Although the “cultural Marxism” conspiracy theory originated in the early 1990s at a think tank associated with the fringe LaRouche movement, it only gained real traction after being promoted by the late Paul Weyrich (in his "Open Letter To Conservatives" ) & by William S. Lind, who worked closely with Paul Weyrich at Weyrich’s Free Congress Foundation.
In the late 1990s, Lind & Weyrich co-produced a 22-minute video documentary purporting to trace the origins of the "Cultural Marxism" conspiracy to the Frankfurt School. The Lind/Weyrich video was then re-packaged and distributed by the virulently racist Council of Conservative Citizens whose website has been widely credited with inspiring Dylann Roof, who in 2015 murdered 9 members of a bible study group at a Charleston, SC historic African-American Church.

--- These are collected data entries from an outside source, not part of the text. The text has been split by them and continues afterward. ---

Relaxed structures: Pm-3m ScPd3(111) on P-3m1 SrMg2As2(0001)

4 cells of ScPd3(111) on 7 of SrMg2As2(0001), with [01-1] along [5-4-10]; the film is strained by +3.8% and +3.8% in the plane and −2.6% along its normal. The learned potential PET-MAD placed the film on the substrate, for up to three pairs of terminations. DFT then relaxed up to 6 Å on each side of the interface, with the rest of the substrate held and the rest of the film rigid, and the same atoms of each slab alone.

The interface (42 As, 42 Mg, 72 Pd, 24 Sc and 21 Sr atoms), relaxed in r2SCAN+rVV10:
201
Lattice="-2.201 11.4367 0 -8.804 -7.6245 0 0 0 48" pbc="T T F"
Mg -8.808 -2.538 7.431
Mg -4.406 -2.538 7.431
Mg -6.607 1.274 7.431
Mg -2.205 1.274 7.431
Mg -8.808 5.087 7.431
Mg -4.406 5.087 7.431
Mg -2.205 8.899 7.431
As -8.807 -5.081 8.017
As -6.606 -1.269 8.017
As -2.204 -1.269 8.017
As -8.807 2.544 8.017
As -4.405 2.544 8.017
As -6.606 6.356 8.017
As -2.204 6.356 8.017
Sr -8.803 -7.62 10.028
Sr -6.602 -3.808 10.028
Sr -8.803 0.004 10.028
Sr -4.401 0.004 10.028
Sr -6.602 3.816 10.028
Sr -2.2 3.816 10.028
Sr -4.401 7.629 10.028
As -8.804 -2.542 11.947
As -4.402 -2.541 11.947
As -6.603 1.271 11.947
As -2.201 1.271 11.947
As -8.804 5.083 11.947
As -4.402 5.083 11.947
As -2.201 8.895 11.947
Mg -8.804 -5.083 12.753
Mg -6.603 -1.271 12.753
Mg -2.201 -1.271 12.753
Mg -8.804 2.542 12.753
Mg -4.402 2.541 12.753
Mg -6.603 6.354 12.753
Mg -2.201 6.354 12.753
Mg -8.804 -2.542 14.652
Mg -4.402 -2.541 14.652
Mg -6.603 1.271 14.652
Mg -2.201 1.271 14.652
Mg -8.804 5.083 14.652
Mg -4.402 5.083 14.652
Mg -2.201 8.895 14.652
As -8.804 -5.083 15.459
As -6.603 -1.271 15.459
As -2.201 -1.271 15.459
As -8.804 2.542 15.459
As -4.402 2.541 15.459
As -6.603 6.354 15.459
As -2.201 6.354 15.459
Sr -6.603 -3.812 17.397
Sr -8.804 0 17.397
Sr -4.402 0 17.397
Sr 0 0 17.397
Sr -6.603 3.812 17.397
Sr -2.201 3.812 17.397
Sr -4.402 7.625 17.397
As -8.804 -2.542 19.336
As -4.402 -2.541 19.336
As -6.603 1.271 19.336
As -2.201 1.271 19.336
As -8.804 5.083 19.336
As -4.402 5.083 19.336
As -2.201 8.895 19.336
Mg -8.804 -5.083 20.142
Mg -6.603 -1.271 20.142
Mg -2.201 -1.271 20.142
Mg -8.804 2.542 20.142
Mg -4.402 2.541 20.142
Mg -6.603 6.354 20.142
Mg -2.201 6.354 20.142
Mg -8.804 -2.542 22.041
Mg -4.402 -2.541 22.041
Mg -6.603 1.271 22.041
Mg -2.201 1.271 22.041
Mg -8.804 5.083 22.041
Mg -4.402 5.083 22.041
Mg -2.201 8.895 22.041
As -8.794 -5.083 22.833
As -4.429 2.531 22.839
As -2.198 6.371 22.844
As -6.613 -1.271 22.853
As -2.199 -1.28 22.863
As -8.798 2.541 22.862
As -6.598 6.359 22.864
Sr -2.248 3.815 24.66
Sr -6.596 -3.818 24.777
Sr -4.46 -0.056 24.783
Sr -8.801 0.024 24.829
Sr -10.962 3.837 24.752
Sr -6.621 3.833 24.791
Sr -4.362 7.628 24.84
As -2.282 1.202 26.443
As -8.82 -2.581 26.566
As -4.448 5.034 26.644
As -8.941 5.32 26.946
As -4.279 -2.449 26.987
As -6.656 1.218 27.009
As -2.021 8.827 26.967
Mg -9.219 -5.023 27.315
Mg -4.359 2.478 27.329
Mg -1.918 -1.151 27.376
Mg -8.717 2.796 27.423
Mg -2.177 6.127 27.415
Mg -6.684 -1.447 27.456
Mg -6.583 6.431 27.462
Pd -8.615 -2.218 29.231
Pd -1.607 0.829 29.264
Pd -6.855 2.579 29.341
Pd -5.744 -3.086 29.387
Pd -1.995 3.621 29.444
Pd -3.082 9.191 29.448
Pd -6.392 -0.106 29.537
Pd -9.924 3.66 29.519
Sc -4.731 4.655 29.535
Pd -7.603 5.26 29.452
Pd -5.28 7.417 29.518
Sc -9.2 0.614 29.564
Sc -3.771 -1.138 29.68
Pd -4.225 1.708 29.689
Sc -7.801 -4.975 29.765
Pd -2.548 6.438 29.798
Pd -8.099 -0.588 31.647
Pd -8.586 2.32 31.605
Pd -0.885 2.278 31.641
Pd -7.462 -3.337 31.668
Pd -5.342 -1.479 31.706
Pd -3.061 0.398 31.735
Pd -3.625 3.335 31.714
Pd -6.392 4.188 31.652
Sc -6.941 7.06 31.711
Pd -4.719 9.022 31.688
Sc -2.616 10.899 31.694
Sc -5.902 1.413 31.794
Pd -9.136 5.131 31.768
Sc -1.397 5.085 31.751
Pd -4.297 6.153 31.76
Pd -1.963 8.121 31.764
Pd -8.602 -6.57 33.933
Pd -6.401 -4.663 33.933
Pd -9.152 -3.71 33.933
Pd -4.2 -2.757 33.933
Sc -6.951 -1.804 33.933
Pd -9.702 -0.851 33.933
Pd -1.999 -0.851 33.933
Pd -4.75 0.102 33.933
Pd -7.501 1.055 33.933
Pd -10.253 2.008 33.933
Sc -2.549 2.008 33.933
Pd -5.3 2.961 33.933
Sc -8.052 3.914 33.933
Pd -3.099 4.867 33.933
Pd -5.851 5.82 33.933
Sc -3.65 7.726 33.933
Sc -8.052 -4.981 36.164
Pd -5.851 -3.075 36.164
Pd -8.602 -2.122 36.164
Sc -3.65 -1.169 36.164
Pd -6.401 -0.216 36.164
Sc -9.152 0.737 36.164
Pd -1.449 0.737 36.164
Pd -4.2 1.69 36.164
Pd -6.951 2.643 36.164
Pd -9.702 3.596 36.164
Pd -1.999 3.596 36.164
Sc -4.75 4.549 36.164
Pd -7.501 5.502 36.164
Pd -2.549 6.455 36.164
Pd -5.3 7.409 36.164
Pd -3.099 9.315 36.164
Pd -7.505 -3.395 38.379
Pd -5.299 -1.486 38.379
Pd -8.058 -0.532 38.379
Pd -3.103 0.417 38.379
Sc -5.856 1.368 38.427
Pd -8.606 2.323 38.379
Pd -0.897 2.326 38.379
Pd -3.656 3.281 38.379
Pd -6.4 4.232 38.379
Pd -9.158 5.187 38.379
Sc -1.454 5.18 38.427
Pd -4.204 6.135 38.379
Sc -6.957 7.086 38.427
Pd -1.998 8.045 38.379
Pd -4.756 8.999 38.379
Sc -2.555 10.898 38.427
Sc -6.959 -1.802 40.46
Sc -2.557 2.01 40.46
Sc -8.059 3.916 40.46
Sc -3.657 7.728 40.46
Pd -8.62 -6.604 40.575
Pd -6.37 -4.658 40.578
Pd -9.177 -3.685 40.578
Pd -4.218 -2.791 40.575
Pd -9.72 -0.885 40.575
Pd -1.968 -0.846 40.578
Pd -4.775 0.128 40.578
Pd -7.47 1.06 40.578
Pd -10.278 2.034 40.578
Pd -5.318 2.927 40.575
Pd -3.068 4.873 40.578
Pd -5.876 5.846 40.578

The strained slab of Pm-3m ScPd3(111) alone (72 Pd and 24 Sc atoms), relaxed in r2SCAN+rVV10:
96
Lattice="-2.201 11.4367 0 -8.804 -7.6245 0 0 0 25.6" pbc="T T F"
Pd -5.854 -3.071 7.274
Pd -8.643 -2.104 7.274
Pd -6.416 -0.186 7.275
Pd -1.451 0.741 7.274
Pd -4.241 1.707 7.274
Pd -6.955 2.647 7.274
Pd -9.743 3.613 7.274
Pd -2.014 3.626 7.275
Pd -7.516 5.533 7.275
Pd -2.554 6.458 7.274
Pd -5.342 7.426 7.274
Pd -3.114 9.345 7.275
Sc -8.072 -4.956 7.399
Sc -3.67 -1.143 7.398
Sc -9.17 0.764 7.398
Sc -4.769 4.576 7.398
Sc -5.871 1.39 9.436
Sc -1.469 5.202 9.436
Sc -6.972 7.108 9.436
Sc -2.57 10.919 9.436
Pd -7.52 -3.371 9.462
Pd -5.319 -1.472 9.462
Pd -8.074 -0.517 9.461
Pd -3.118 0.441 9.462
Pd -8.62 2.348 9.463
Pd -0.918 2.341 9.462
Pd -3.672 3.295 9.461
Pd -6.42 4.246 9.461
Pd -9.174 5.201 9.461
Pd -4.219 6.16 9.463
Pd -2.018 8.059 9.461
Pd -4.772 9.013 9.461
Pd -8.622 -6.554 11.685
Pd -6.421 -4.648 11.685
Pd -9.172 -3.695 11.685
Pd -4.22 -2.742 11.685
Sc -6.971 -1.789 11.685
Pd -9.722 -0.836 11.685
Pd -2.019 -0.836 11.685
Pd -4.77 0.117 11.685
Pd -7.521 1.07 11.685
Pd -10.273 2.023 11.685
Sc -2.569 2.023 11.685
Pd -5.32 2.976 11.685
Sc -8.072 3.929 11.685
Pd -3.119 4.882 11.685
Pd -5.871 5.835 11.685
Sc -3.67 7.742 11.685
Sc -8.072 -4.966 13.916
Pd -5.871 -3.06 13.916
Pd -8.622 -2.107 13.916
Sc -3.67 -1.154 13.916
Pd -6.421 -0.201 13.916
Sc -9.172 0.753 13.916
Pd -1.469 0.753 13.916
Pd -4.22 1.706 13.916
Pd -6.971 2.659 13.916
Pd -9.722 3.612 13.916
Pd -2.019 3.612 13.916
Sc -4.77 4.565 13.916
Pd -7.521 5.518 13.916
Pd -2.569 6.471 13.916
Pd -5.32 7.424 13.916
Pd -3.119 9.33 13.916
Pd -7.525 -3.38 16.131
Pd -5.319 -1.471 16.131
Pd -8.078 -0.516 16.131
Pd -3.123 0.432 16.131
Pd -8.626 2.338 16.131
Pd -0.917 2.342 16.131
Pd -3.676 3.296 16.131
Pd -6.42 4.248 16.131
Pd -9.178 5.202 16.131
Pd -4.224 6.151 16.131
Pd -2.018 8.06 16.131
Pd -4.776 9.014 16.131
Sc -5.876 1.383 16.179
Sc -1.474 5.195 16.179
Sc -6.977 7.101 16.179
Sc -2.575 10.914 16.179
Sc -6.979 -1.787 18.213
Sc -2.577 2.025 18.213
Sc -8.079 3.931 18.213
Sc -3.677 7.744 18.213
Pd -8.64 -6.588 18.327
Pd -6.39 -4.643 18.33
Pd -9.197 -3.669 18.33
Pd -4.238 -2.776 18.327
Pd -9.74 -0.87 18.327
Pd -1.988 -0.83 18.33
Pd -4.795 0.143 18.33
Pd -7.49 1.076 18.33
Pd -10.298 2.049 18.33
Pd -5.338 2.942 18.327
Pd -3.088 4.888 18.33
Pd -5.896 5.861 18.33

In early 2016, the Trump For President campaign granted VIP press credentials to one of the directors of the Council of Conservative Citizens (Political Cesspool radio show host James Edwards) and then contacted Edwards to arrange a “Super Tuesday” radio show interview, on Edwards’ radio show, with Donald Trump, Jr. or Eric Trump. The interview happened, with Trump, Jr. joining Edwards (as a guest host) on a closely associated radio show with ties to the militia movement.
As I covered back in July 2016, James Edwards is also one of the directors of the virulently racist American Freedom Party, which has links to the neo-Nazi and neo-Confederate movements.
As described in my story, during the 2016 campaign Edwards’ AFP ran pro-Trump robocalls and radio ads calling on voters to support Donald Trump to prevent “white genocide”. The AFP enthusiastically promotes the “cultural Marxism” conspiracy and sells a neo-Nazi novel describing a race war.